Cauldron’s acquisition of the River Sand leases affords the potential of low-cost sand supply to target premium seaborne export markets, and helps to fulfil part of the Company’s ongoing commitment to achieving net zero carbon footprint. This is achieved by the reduced mining, handling and truck haulage involved which invests less carbon into the product and, thus, reduces the carbon footprint of the supply of sand.

Global Sand Market

After water, sand is the most used resource globally, with 50 billion tonnes of sand and gravel being used in the world each year1. The global sand export market is non-centralised and made up of many disparate clusters of activity collectively accounting for movement of the estimated 50 billion tonnes of sand annually. To put this in context, it is more than 10 times the 4 billion tons of oil used globally every year2.

Sand is by far the largest globally mined commodity, outstripping the shipments of coal, iron ore and grain. Sand is not traded on any recognised exchange, however the United Nations estimates 40 billion tonnes of sand3 is mined globally each year. To put this in context, according to the International Energy Agency, the next largest bulk commodity, in terms of tonnage moved, is coal at about 3.5 billion tonnes in 2018.

The global sand market however lacks transparency with no central market due to localised supply/demand relationships.  This makes it difficult to publish a commodity price in the usual sense.  Potential offtake parties, however, are always on the search for good quality material and will pay the price needed to secure its sale.

The consumption of sand in the developing world is voracious. Sand, or silica dioxide (SiO2), has in terms of bulk tonnage three main uses:

  • Land reclamation and island building (largest bulk commodity use at 28 billion tonnes per annum)
  • The manufacture of concrete (12 billion tonnes per annum)
  • Specialised glass manufacture, such as that used for phone screens (cost per tonne currently exceeds USD$1000/tonne).
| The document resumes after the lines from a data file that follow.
First-principles data

PBE0-D3(BJ)//ωB97X-D3(BJ) gives the gas-phase dissociative electron attachment e⁻ + W(NMe2) → W + NMe2⁻ (remark: not checked against measurements; includes a large, rough spin-orbit shift; a ground state's spin is unsure) a thermochemical onset at 0 K of 2.74 eV. optB88-vdW//r²SCAN+rVV10 predicts that the reaction Ru(chd)(CO)3 → Ru(chd)(CO)2* + CO (Ru(chd)(CO)3 = tricarbonyl(1,3-cyclohexadiene)ruthenium) on amorphous MoO₃ slab with a surface OH density of 4.1 per nm², modeling the native oxide on molybdenum (1.46 nm² cell) (remark: not checked against measurements; one patch of a glass that a learned potential made) has a ΔE_rxn (separated reactants → separated products) of -0.27 eV. rev-vdW-DF2 gives SiH/Mo(111) a d_min(Si–Mo), adsorbate Si to surface Mo of 2.51 Å, a d_min(H–Mo), adsorbate H to surface Mo of 1.91 Å and a d(Si–H) in the adsorbate of 1.69 Å. PBEsol ΔSCF on HSE06 geometries predicts that a Si atom (bonded to 5 O at 1.65 to 1.83 Å; 1.8 Å from the defect's centre; 4.7 Å into the amorphous SiO2 from the interface) at an O dangling bond (backed by one Si) (charge -1; 5.8 Å into the amorphous SiO2 from the interface) in a stack of SiO₂ film on the Si(110) substrate (remark: atoms' shifts narrowly missed their lab check; one small model of the interface; atoms move off their sites; the frozen core made Si's shifts 12% too large in test molecules) has a defect-induced shift in the Si 2p binding energy of the same atom of -1.00 eV, a Si 2p core-level shift in the initial-state approximation, with respect to the same atom in the absence of the defect of -0.88 eV and a final-state component of the Si 2p CLS vs. the same atom in the defect-free cell of -0.12 eV. r²SCAN+rVV10 gives WF₆ on the hydroxylated (001) facet of monoclinic-phase HfO₂ bearing 7.6 bridging OH nm⁻² (coverage 0.95 per nm², intact) a deformation energy of the surface of 1.17 eV, a distortion energy of the adsorbate, E_dist,ads of 2.77 eV, an interaction term of the adsorption energy, with adsorbate and surface in their deformed geometries of -5.57 eV and a non-local van der Waals contribution to the adsorption energy of -0.47 eV. ωB97M-V//ωB97X-D3(BJ) gives gas-phase bond cleavage in SiCl₂(OH)⁻ yielding SiCl(OH) + Cl⁻ (remark: not checked against measurements) a dissociation energy (T = 0 K) of 1.66 eV. r²SCAN + a Boltzmann size-effect model gives D8m pentatungsten trisilicide ((100) top surface, current along [001], single crystal with fully diffuse surfaces) (remark: not checked against measurements; its bulk resistivity comes from a calculation that missed its lab check) a 295 K resistivity of a square nanowire, 5 nm × 5 nm cross-section of 84.6 μΩ-cm, a 295 K resistivity of a square nanowire, 10 nm × 10 nm cross-section of 68.8 μΩ-cm and a 295 K resistivity of a square nanowire, 20 nm × 20 nm cross-section of 61.2 μΩ-cm. r²SCAN+rVV10//rev-vdW-DF2 predicts that CCHCHCCCH₂CH₂CO* → CH₂CH₂CCCHCHC* + CO* on Ir(211) (remark: not checked against measurements) has a surface reaction energy ΔE, each adsorbate in its own cell of -0.87 eV.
* Be1 Co3 U2 [P6<sub>3</sub>/mmc, No. 194]: DFT-PBEsol bulk modulus 207 GPa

Simulation summary

We ran DFT (LDA) on CuZnAlSe$_3$ in Cm, no. 8 (remark: doubtful) and found that its harmonic mean of the directional hole effective masses is 0.264 m0. When CsRbNa4Cu2S4 in Cmmm is calculated with BEEF-vdW, the ΔH$_f$ is -1.00 eV atom⁻¹. When Ga7N3Sb2As2 in P1 is calculated with optB88-vdW, the theoretical energy band gap is 0.00 eV. We ran r²SCAN+D3(BJ) on Fr2Cs2CuBr3 in Cmmm (remark: doubtful) and found that its harmonic mean of the directional hole effective masses is 1.886 m0.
TASK run on missing O atom with N added, near the boundary of amorphous HfO2 on amorphous In3GaZn2O8, 2.9 Å into the a-In3GaZn2O8 from interface 1 (remark: one site in one model; shallow levels aren't counted; includes a wider rearrangement of the stack) finished: thermodynamically stable charge state with E_F at the valence band maximum of amorphous In3GaZn2O8 = 3 e, charge state of lowest formation energy at the conduction band minimum of amorphous In3GaZn2O8 = -1 e
TASK run on an O vacancy near the interface of amorphous Al2O3 on amorphous In3GaZn2O8, 2.8 Å into the amorphous In3GaZn2O8 from interface 2, at a site bonded to 1 Ga + 1 In + 1 Zn (remark: one site in one model; shallow levels aren't counted; includes a wider rearrangement of the stack; a lower structure may be missing) finished: thermodynamically stable charge state with E_F at the valence band maximum of amorphous In3GaZn2O8 = 2 e, charge state of lowest formation energy at the conduction band minimum of amorphous In3GaZn2O8 = 0.00 e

Computed values

rev-vdW-DF2//r2SCAN+rVV10 predicts that the reaction N(surface) + 3/2 F2(g) → 3 F(surface) + 1/2 N2(g) on beta-Si3N4(0001) initially bearing 6.0 × 10¹⁴ F/cm² and 6.0 × 10¹⁴ NH/cm², with one N replaced by 3 F at each of 2.7 × 10¹⁴ sites/cm² (periodic surface cell, 1.50 nm² in area) (remark: not checked against measurements; a rebuilt layer, which a real surface needn't reach; this coverage is unstable against its neighbours, or a lower structure was missed) has a ΔEr averaged over coverage from 0 to this value of -9.33 eV.

DFT-r2SCAN predicts that Li_Ga in beta-gallium oxide in C2/m (charge -2, on the Ga site with 6 O at 1.94 to 2.07 Å, atom: Ga with 6 O at 1.87 to 2.16 Å, 3.0 Å from the defect) has a ground-state q_Bader(Ga) of 1.99 e and a Bader charge difference Δq of Ga (defective minus pristine crystal) of -0.01 e.

HSE06-D3(BJ)//r2SCAN+rVV10 gives the reaction Zn* + 2 F* + Sn(acac)2(g) → Zn vacancy + ZnF(acac)(g) + SnF(acac)(g) at a top Zn atom (originally bonded to 5 F) on ZnF2(110) slab (periodic surface cell, 1.65 nm² in area) (remark: r2SCAN+rVV10 missed its lab check on which materials etch) an overall reaction energy, normalized per atom removed of 2.80 eV.

detailed balance with unit sticking on r2SCAN+rVV10//rev-vdW-DF2 gives Al(CH3)3 adsorbed on the Al-terminated RuAl(100) surface (remark: the same calculation in rev-vdW-DF2 missed its lab check on binding energies) a log10 of the rate constant for desorption in s⁻¹ at 200 °C of 1.4, a log10 of the rate constant for desorption in s⁻¹ at 300 °C of 4.4 and a log10 of the rate constant for desorption in s⁻¹ at 400 °C of 6.5.

a mean-field microkinetic model on rev-vdW-DF2 (worse than guessing on published processes) predicts that the thermal ALD recipe for Mo on the Mo(110) substrate that doses bis(ethylcyclopentadienyl)molybdenum(IV) dihydride and then (CH3)3CNH2 (doses: 10 Pa for 2 s then 100 Pa for 10 s, with 5 s purges) (remark: this model missed its lab check; the precursor already loosens a ligand as it lands; the model has no sink for the precursor's carbon, so any that stays limits growth; no growth of Mo, with solid MoC favoured; that may be false, as this functional puts deposition too far uphill) has a net areal density of Mo atoms added per cycle at 100 °C of 0.00 atoms/nm² and a net areal density of Mo atoms added per cycle at 200 °C of 0.00 atoms/nm².

r2SCAN-D4//ωB97X-D3(BJ) gives the gas-phase dissociative ionization e⁻ + AlMe(OSiH3) → Al(OSiH3) + CH3⁺ + 2 e⁻ (remark: not checked against measurements) a thermochemical threshold Eth(0 K) of 11.66 eV.

RPA+rSE@PBEsol//r2SCAN+rVV10 predicts that MoO2Cl2 adsorbed on fluorinated monoclinic HfO2(001) with 7.6 bridging F per nm² (0.95 intact molecules per nm²) (remark: not checked against measurements; partly dissociated, with a bond stretched by over 18%; one of several forms of this termination; the surface is metastable, as it has a lower form) has a ΔE_ads (negative means binding) of -2.37 eV.

r2SCAN+rVV10//rev-vdW-DF2 predicts that CCHC(CHC)CHC adsorbed on Ni(111) (remark: the same calculation in rev-vdW-DF2 missed its lab check) has a formation energy w.r.t. CH4(g) + H2(g) of 9.72 eV.

PW6B95-D3(BJ)//ωB97X-D3(BJ) gives the gas-phase addition of BH3 to MoO2Cl2 to form MoH(O)(BH2O)Cl2 (remark: not checked against measurements) a relative enthalpy ΔH of the singlet TS in step 2 of 2 at 298 K (separated reactants as zero) of -59.1 kJ/mol.

one-shot HSE06 on r2SCAN+rVV10 orbitals and geometries gives an isolated slab with 6 metal-atom layers built from bulk ferroelectric Pca21 ZrO2 in the (001) orientation (polar axis along c, 1×2 supercell, 1 O²⁻ transferred from the negative to the positive surface per 53 Å²) (remark: not checked against measurements; the k-mesh can miss a band edge) an electron affinity from the bulk CBM at the positive polar surface of 2.53 eV and a bulk-based EA of the negatively polarized surface of 3.14 eV.

PBEsol on rescaled r2SCAN geometries predicts that interstitial oxygen diffusion in platinum dialuminide in Fm-3m (remark: not checked against measurements; a lower, broken-up form of the interstitial isn't counted) has a migration energy for three-dimensional diffusion excluding zero-point energy of 0.15 eV and a ZPE-corrected 3D migration barrier (ZPE from r2SCAN) of 0.13 eV.

r2SCAN + one-dimensional multiphonon theory with HSE06 coupling gives a nearest-neighbor V_In–V_O pair in IGZO in P2/m (ordered cation sublattice, sites In(6 O, d̄ = 2.19 Å) and O(3 In + 1 Zn, d̄ = 2.12 Å), M = 1 μB at q = +2 and 2 μB at q = +1, metastable state for q = +1) (remark: one charge is never the lowest (negative U); a lower electronic state was found; one charge would lose its carrier to a band; such values missed their lab check badly, and real capture can be far faster) a σp (direct multiphonon, 300 K, q = +1) of 4.1e-24 cm².

transition-state theory on r2SCAN-D4//PBE0-D3(BJ) gives the gas-phase reaction InMe2(nBu) → InHMe2 + C4H8 (C4H8: 1-butene) (remark: not checked against measurements) a log10 of the high-pressure-limit unimolecular rate constant k∞ in s⁻¹ at 200 °C of -1.7, a log10 of the high-pressure-limit unimolecular rate constant k∞ in s⁻¹ at 300 °C of 0.8 and a log10 of the high-pressure-limit unimolecular rate constant k∞ in s⁻¹ at 400 °C of 2.6.

transition-state theory on r2SCAN+rVV10 predicts that tricarbonyl(trimethylenemethane)ruthenium adsorbed on a full inhibitor layer of acetylacetone (enol) (bound by Hacac + OH* → C5H7O2* + H2O; 2.0 per nm²), less one molecule per cell, on a-TiO2 slab with 4.1 surface OH per nm² (in-plane cell area 1.46 nm², pressure of the gas 10 Pa) (remark: not checked against measurements; one patch of a glass that a learned potential made; with estimated vibrations) has a log10 of the equilibrium fractional coverage by the intact molecule at 250 °C, ignoring reactions of -6.9.

DFT-r2SCAN gives an H atom (neighbours Ga at 1.58 Å (which has 3 O), Zn at 2.05 Å (4 O); nearest O at 2.40 and 2.62 Å) at an O vacancy holding one H (charge +1; as H on metal; the missing O was bonded to 1 In, 2 Ga and 1 Zn; nearest metals Ga at 1.8 Å, Zn at 2.0 Å, Ga at 2.3 Å, In at 2.6 Å and In at 3.3 Å) in amorphous In-Ga-Zn oxide (In:Ga:Zn = 2:1:3) (remark: such values missed their lab check, which had only other elements; a learned potential made the glass) a ²H quadrupolar coupling constant (C_Q) of 0.066 MHz and an EFG asymmetry parameter η of 0.21.

B3LYP-D4/C-PCM with no outer waters predicts that [ZnCl2(H2O)2]⁰(aq) (tetrahedral, spin multiplicity 1) has an O–H bond length for the most positively charged H of 0.973 angstrom, a zero-point energy correction of 134.1 kJ/mol and a number of atoms coordinated to Zn of 4.

r2SCAN + harmonic transition-state theory gives a non-defective Si–O linkage near the a-SiO2/a-InGaZnO4 heterointerface (model 2) (0.8 Å into the amorphous SiO2 from interface 2, total charge 0, reaction: Si-O + H2O → Si-OH + H-O) (remark: one path at one site in one model; an end point may not be fully relaxed; more than one step, with one saddle converged; only H's modes are counted, with one too many at the saddle; no tunnelling; not checked against measurements) a KIE (kH/kD) of the forward reaction at 125 °C of 1.1 and a KIE (kH/kD) of the forward reaction at 400 °C of 1.1.

harmonic transition-state theory on RPBE//rev-vdW-DF2 gives the reaction Mo(N(CH3)2)4* → Mo(N(CH3)2)3* + N(CH3)2* on Si-terminated tetragonal MoSi2(112) precovered with 3.6 N(CH3)2 per nm² (slab area 1.65 × 10⁻¹⁴ cm² per cell) (remark: DFT didn't follow the whole path; may be too fast, as any rise to the separated fragments isn't counted; the reactant is unbound in this method, so this means little) a lg(k_fwd/s⁻¹) at 200 °C of -68.1, a lg(k_fwd/s⁻¹) at 300 °C of -55.2 and a lg(k_fwd/s⁻¹) at 400 °C of -46.2.

DFT-r2SCAN gives As substituting for Si at the C-core basal-plane 90° Shockley partial in silicon carbide in P63mc (4H polytype, Burgers vector 1/3⟨1-100⟩, line along ⟨11-20⟩, glide plane (0001), core structure: glide set, with the double-period reconstruction, one defect per 12.3 Å of line) a nearest-neighbour distance of As in the bulk, charge state +1 of 1.92 angstrom and a Löwdin charge of As in the bulk, charge state +1 of 1.20 e.

DFT-r2SCAN gives diffusion of the Ge interstitial or interstitialcy along the Σ5 (210)[001] symmetric tilt grain boundary in diamond-cubic Si (q = 0) (remark: not checked against measurements) a segregation energy relative to the same defect in bulk Si (negative = favorable) of -1.48 eV.

r2SCAN+rVV10 predicts that the reaction NH3(g) → NH2* + H* (dissociative adsorption; NH2 goes to the Al adatom and H to the N rest atom) at an adatom and the nearest rest atom (bare Al and bare N) on clean AlN(000-1)-2×2 with Al adatoms (1.00 nm² cell) (remark: this method missed its lab check on barriers) has an activation energy from the adsorbed state of 0.40 eV, an ETS − E(separated reactants) of -1.50 eV and a reverse barrier of 1.67 eV.

LC-ωPBE-D3(BJ)/SMD//B3LYP-D4 predicts that Ge–Ge bond oxidation in GeH(OH)2-GeH3 (a germanium cluster model) by H2O2 in aqueous solution (stepwise oxidation mechanism, 3 additional explicit waters, etchant concentration 1 mol/L) (remark: this method missed its lab check; in ωB97M-V/SMD it lies below a neighboring minimum, so is no barrier from that side) has a first transition-state Gibbs energy referenced to infinitely separated reactants (germanium–oxygen bond formation and 2 hydrogen transfers, 25 °C) of 87.6 kJ/mol.

HSE06-D3//r2SCAN+rVV10 predicts that RuCp2 adsorbed on bare wurtzite ZnO(10-10) (0.75 intact molecules per nm²) (remark: not checked against measurements) has a ΔE_ads (negative means binding) of -1.07 eV.

ωB97M-V//r2SCAN+rVV10 gives the reaction SiH3Cl(g) → SiH3* + Cl* (dissociative adsorption; SiH3 goes to the Ge atom and Cl to the Si atom) at the two atoms of one dimer (bare Si and bare Ge) on hydrogen-passivated (2×1) reconstruction of the silicon (001) surface, outside the reaction site (slab model with a 2.36 nm² lateral cell) (remark: not checked against measurements) an adsorption energy prior to reaction, negative for binding of -0.56 eV and a reaction energy from separated reactants to product of -2.30 eV.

Total usage is approx. 300Mt, or 0.3 billion tonnes, per annum globally.

The third usage represents the target area for most silica sand miners as the high value, high margin products capable of absorbing high processing and transport costs.  

Cauldron has recognised that high-quality river sand, as a bulk commodity in its own right, is distinct from desert, dune or marine sand which is found in relatively high quantities. Ideally, river sand comprises more angular particles with higher silica content, naturally sized by river action and made angular by the reduced period of erosion in river systems, as opposed to marine or desert environments. These angular particles are capable of interlocking which offers greater load bearing capacity when mixed with cement, a quality which makes river sand much sought after for construction. Recent global growth, particularly in Asia, has created a scarcity in this commodity and an associated demand-driven price rise sufficient to justify sea-borne transport.